According to the text on Uganda and Ethiopia below, what was Uganda's average per capita income growth between 1995 and 2005?

:: Excerpted text ::

Infant Mortality and Per Capita Income

Citation: IMF Working Papers 2008, 231; 10.5089/9781451870893.001.A001

Figure 22.
Figure 22.

Government Spending

Citation: IMF Working Papers 2008, 231; 10.5089/9781451870893.001.A001

Figure 23.
Figure 23.

Selected Indicators for Uganda and Ethiopia

Citation: IMF Working Papers 2008, 231; 10.5089/9781451870893.001.A001

Sources: World Development Indicators 2006 and Penn World Tables 6.2

Third, in terms of outcomes, it is not clear that a more state-led development model as practiced in, say, Ethiopia has been all that superior to Uganda’s. Average per capita income growth between 1995 and 2005 was 3 percent in Uganda versus 2 percent in Ethiopia (Figure 12). Growth in Uganda has also been much less volatile. Private investment and domestic savings are also doing better in Uganda. One area where Ethiopia outstrips Uganda though is export performance, which from a low base has improved sharply in Ethiopia in recent years. So Uganda’s macroeconomic outcomes are overall better, but Ethiopia’s growth transition happened later it could yet catch-up and it has moved ahead in export growth. On balance, the jury is still out.

A related point is that development strategies have to be time and context specific. A “developmental-state” approach may work in Ethiopia, where state capacity has historically been strong, but it is less clear if this would work in Uganda. A look at tax collections—a reasonable proxy for state capacity (Besley, 2007)—is instructive. Tax revenue collection accounts for some 16½ percent of GDP in Ethiopia at present versus 13½ percent in Uganda, despite the former’s lower level of per capita income and larger (and harder to tax) agricultural sector. At the height of civil unrest in Ethiopia (1990), the government was collecting some 10 percent of GDP, compared to about 5 percent at the same proximate point (1986) in Uganda. With state capacity having atrophied so much, it would have been foolhardy for Uganda to have opted for a state-led development strategy.

Lastly, it is unclear if the Asian development model, which may have been appropriate for the technology of the 1960s and 1970s, is still relevant for African countries in the early 21st Century. The incredible speed with which information flows makes it difficult to continue segmenting markets. Foreign exchange and interest rate controls can be circumvented via swaps, derivatives, and related instruments. In this brave new world, one can’t help but think that state control is not as easy or at least only achievable at high cost.

:::
:: Provided material ::

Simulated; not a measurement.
{"formula": "SrYAgSe3", "space_group": "P2_1/m", "property": "phonon spectrum", "method": {"name": "harmonic phonons by finite displacements in r²SCAN+rVV10", "program": "The DFT code for the forces and phonopy 4.13 for the interpolation, with our own scripts for the force constants and sums", "known_error": "In our tests of r²SCAN on insulators without moments, the highest optical frequency at Γ, without any longitudinal shift, was typically 1.3% from the measured one (91 crystals) and the entropy at 298 K 1.2% (62), with nine in ten within about 6 and 4%, but one soft polar mode was 30% too low."}, "notes": ["The force constants are from frozen waves at 8 distinct wavevectors, on a superlattice that is at least 8 Å across.", "The LO–TO splitting is from Born charges and ε∞ found by perturbation theory with r²SCAN.", "The optical frequencies at Γ are without the shift of the longitudinal modes.", "On a superlattice under 10 Å across the displacements may be off by 5% or more, since it has few of the long waves on which they rest.", "The sums over the modes are given whether or not the crystal survives to each temperature, and leave out anharmonicity and thermal expansion.", "An instability between the calculated wavevectors could be missed, as could a weak one to a uniform strain.", "The Debye temperature is that of a Debye spectrum with the same mean frequency, and can lie far from the usual one, which rests on the sound waves.", "The dispersion's lines are in the reciprocal axes of the conventional cell, and run from Γ up to the wave that doubles the primitive cell. A point with * is interpolated, which is least sure for the lowest branches, and can make a real mode imaginary. At ζ = 0 the longitudinal modes have their shift for that direction. On a superlattice under 10 Å across, a low mode with * can be off by half or more, as one was in our test of HfVGe.", "Wavevectors q are in the reciprocal axes of the conventional cell.", "The remaining notes are on the crystal's structure and ground state.", "r²SCAN+rVV10 puts Cu's and Ag's filled d levels too high, so such a compound's gap is typically 0.6 to 1.1 eV too narrow, and can close."], "caution": "The crystal's structure or ground state is in some doubt; see the notes after the results.", "values": {"has_imaginary_modes": false, "highest_frequency_cm-1": 229, "optical_frequencies_at_gamma_cm-1": [46, 50, 55, 61, 66, 79, 84, 88, 96, 101, 106, 108, 115, 124, 125, 130, 131, 132, 134, 137, 150, 152, 153, 155, 156, 159, 161, 171, 179, 179, 184, 200, 203], "highest_longitudinal_frequency_at_gamma_cm-1": 228, "frequencies_at_zone_boundary_cm-1": {"q = (1/2, 0, 1/2)": [23, 40, 50, 56, 62, 69, 71, 74, 76, 79, 84, 93, 99, 101, 108, 111, 117, 120, 124, 130, 133, 136, 139, 145, 150, 155, 155, 157, 157, 162, 177, 177, 185, 191, 211, 229], "q = (0, 0, 1/2)": [29, 36, 37, 38, 55, 60, 63, 68, 73, 83, 86, 91, 101, 105, 108, 108, 124, 129, 130, 132, 134, 140, 142, 146, 148, 151, 159, 159, 161, 162, 171, 181, 195, 197, 207, 214], "q = (1/2, 0, 0)": [34, 40, 40, 43, 57, 73, 75, 76, 76, 79, 84, 92, 95, 99, 105, 108, 119, 120, 124, 134, 137, 138, 141, 150, 152, 154, 156, 157, 162, 165, 172, 174, 187, 194, 205, 226], "q = (0, 1/2, 0)": [48, 48, 60, 60, 77, 77, 84, 84, 88, 88, 96, 96, 101, 101, 110, 110, 128, 128, 140, 140, 149, 149, 153, 153, 159, 159, 164, 164, 166, 166, 174, 174, 177, 177, 199, 199], "q = (0, 1/2, 1/2)": [49, 49, 59, 59, 78, 78, 84, 84, 86, 86, 99, 99, 102, 102, 108, 108, 128, 128, 137, 137, 148, 148, 153, 153, 158, 158, 161, 161, 167, 167, 173, 173, 180, 180, 202, 202], "q = (1/2, 1/2, 1/2)": [49, 49, 58, 58, 77, 77, 85, 85, 90, 90, 97, 97, 104, 104, 123, 123, 126, 126, 133, 133, 149, 149, 153, 153, 158, 158, 163, 163, 166, 166, 174, 174, 177, 177, 196, 196], "q = (1/2, 1/2, 0)": [49, 49, 60, 60, 74, 74, 85, 85, 88, 88, 98, 98, 105, 105, 123, 123, 124, 124, 136, 136, 147, 147, 152, 152, 157, 157, 162, 162, 167, 167, 175, 175, 177, 177, 194, 194]}, "dispersion_cm-1": {"(ζ, 0, 0)": {"ζ = 0": [0, 0, 0, 47, 50, 55, 61, 66, 80, 84, 88, 96, 101, 106, 108, 115, 124, 130, 131, 131, 134, 137, 146, 150, 152, 154, 156, 159, 161, 163, 172, 179, 184, 190, 200, 224], "ζ = 1/4*": [21, 26, 29, 46, 55, 58, 70, 70, 76, 82, 88, 94, 98, 103, 105, 111, 124, 124, 129, 134, 136, 137, 142, 151, 153, 153, 155, 157, 160, 166, 171, 178, 185, 193, 203, 225], "ζ = 1/2": [34, 40, 40, 43, 57, 73, 75, 76, 76, 79, 84, 92, 95, 99, 105, 108, 119, 120, 124, 134, 137, 138, 141, 150, 152, 154, 156, 157, 162, 165, 172, 174, 187, 194, 205, 226]}, "(0, ζ, 0)": {"ζ = 0": [0, 0, 0, 46, 50, 55, 61, 66, 79, 84, 88, 96, 101, 106, 108, 115, 125, 128, 131, 132, 132, 134, 137, 150, 152, 153, 155, 159, 161, 171, 179, 179, 184, 200, 203, 220], "ζ = 1/4*": [40, 43, 51, 57, 64, 68, 73, 83, 85, 93, 95, 102, 104, 108, 108, 115, 117, 121, 135, 136, 140, 142, 146, 149, 154, 155, 157, 158, 169, 174, 174, 178, 182, 183, 187, 217], "ζ = 1/2": [48, 48, 60, 60, 77, 77, 84, 84, 88, 88, 96, 96, 101, 101, 110, 110, 128, 128, 140, 140, 149, 149, 153, 153, 159, 159, 164, 164, 166, 166, 174, 174, 177, 177, 199, 199]}, "(0, 0, ζ)": {"ζ = 0": [0, 0, 0, 46, 50, 55, 61, 66, 79, 84, 88, 100, 101, 106, 108, 115, 124, 127, 130, 131, 134, 137, 143, 150, 152, 154, 156, 159, 161, 165, 174, 179, 184, 196, 200, 224], "ζ = 1/4*": [18, 20, 36, 41, 50, 54, 63, 67, 77, 83, 85, 101, 101, 103, 108, 112, 124, 128, 130, 131, 134, 138, 141, 149, 151, 151, 157, 160, 161, 163, 172, 180, 191, 197, 201, 220], "ζ = 1/2": [29, 36, 37, 38, 55, 60, 63, 68, 73, 83, 86, 91, 101, 105, 108, 108, 124, 129, 130, 132, 134, 140, 142, 146, 148, 151, 159, 159, 161, 162, 171, 181, 195, 197, 207, 214]}}, "density_of_states": {"bin_width_cm-1": 20, "percent_of_modes": [0, 2, 9, 9, 14, 10, 14, 17, 15, 6, 3, 0]}, "mean_frequency_cm-1": 124, "mean_frequency_by_element_cm-1": {"Ag": 92, "Sr": 104, "Y": 142, "Se": 135}, "debye_temperature_of_the_mean_frequency_K": 237, "widest_gap_cm-1": 0, "zero_point_energy_meV_per_atom": 23.0, "vibrational_free_energy_meV_per_atom": {"50 K": 22, "100 K": 16, "200 K": -9, "298 K": -45, "600 K": -201, "1000 K": -468}, "vibrational_entropy_J_per_K_mol_atoms": {"50 K": 5.7, "100 K": 16.1, "200 K": 30.9, "298 K": 40.4, "600 K": 57.5, "1000 K": 70.2}, "isochoric_heat_capacity_J_per_K_mol_atoms": {"50 K": 10.5, "100 K": 19.0, "200 K": 23.2, "298 K": 24.1, "600 K": 24.7, "1000 K": 24.9}, "isochoric_specific_heat_at_298_K_J_per_g_K": 0.278, "mean_on_site_force_constant_N_per_m": {"Ag": 67, "Sr": 62, "Y": 119, "Se": 92}, "rms_displacement_along_one_axis_at_298_K_Å": {"Ag": 0.13, "Sr": 0.107, "Y": 0.09, "Se": 0.098}, "rms_displacement_along_one_axis_at_0_K_Å": {"Ag": 0.047, "Sr": 0.045, "Y": 0.04, "Se": 0.043}, "rms_displacement_by_axis_at_298_K_Å": {"Ag": {"a": 0.151, "b": 0.122, "c": 0.116}, "Sr": {"a": 0.106, "b": 0.093, "c": 0.114}, "Y": {"a": 0.092, "b": 0.083, "c": 0.096}, "Se": {"a": 0.102, "b": 0.093, "c": 0.096}}}, "structure": {"cell": {"a": 8.379, "b": 4.149, "c": 9.244, "beta": 104.37}, "sites": [["Ag", "2e", 0.0893, 0.25, 0.0845], ["Sr", "2e", 0.2002, 0.25, 0.7439], ["Y", "2e", 0.6772, 0.25, 0.6649], ["Se", "2e", 0.0963, 0.25, 0.3713], ["Se", "2e", 0.5617, 0.25, 0.3439], ["Se", "2e", 0.7388, 0.25, 0.9836]], "relaxed_in": "r²SCAN+rVV10", "starting_structure": "a calculated one from the Open Quantum Materials Database"}, "ground_state": {"method": "r²SCAN+rVV10", "program": "dft", "energy_above_hull_meV_per_atom": 0, "magnetic_order": "none"}, "notes_on_the_results": {"notes": ["The zone's boundary is listed only where a wave doubles the cell. The softest mode there has 43% of its kinetic energy on Se, 40% on Ag and 13% on Y.", "The spectrum has no gap wider than 6 cm⁻¹.", "The remaining notes are on the crystal's structure and ground state.", "The crystal's relaxation moved far from the starting structure."]}, "run_times": {"this_property": ["r²SCAN+rVV10 single point (12 atoms, 96 k-points): 38 s on 4 vCPUs (Intel Xeon).", "r²SCAN+rVV10 single point, 96 runs: from 10 s (12 atoms, 96 k-points) to 1.8 min (24 atoms, 48 k-points) on 16 vCPUs, summing to 67 min.", "r²SCAN DFPT permittivity and Born charges with their ground state (12 atoms, 72 k-points, further k-points of its own for the field's response): 92 s on 16 vCPUs (AMD EPYC).", "phonopy, phonon spectrum and thermal properties from given force constants (12 atoms): 2 s on 4 vCPUs (AMD EPYC).", "phonopy, phonon density of states from given force constants (12 atoms): 2 s on 4 vCPUs (AMD EPYC).", "phonopy, phonon dispersion from given force constants (12 atoms): 2 s on 4 vCPUs (AMD EPYC).", "Together these used 18 vCPU-hours."]}}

:::

[Solution for this exercise] 3 percent.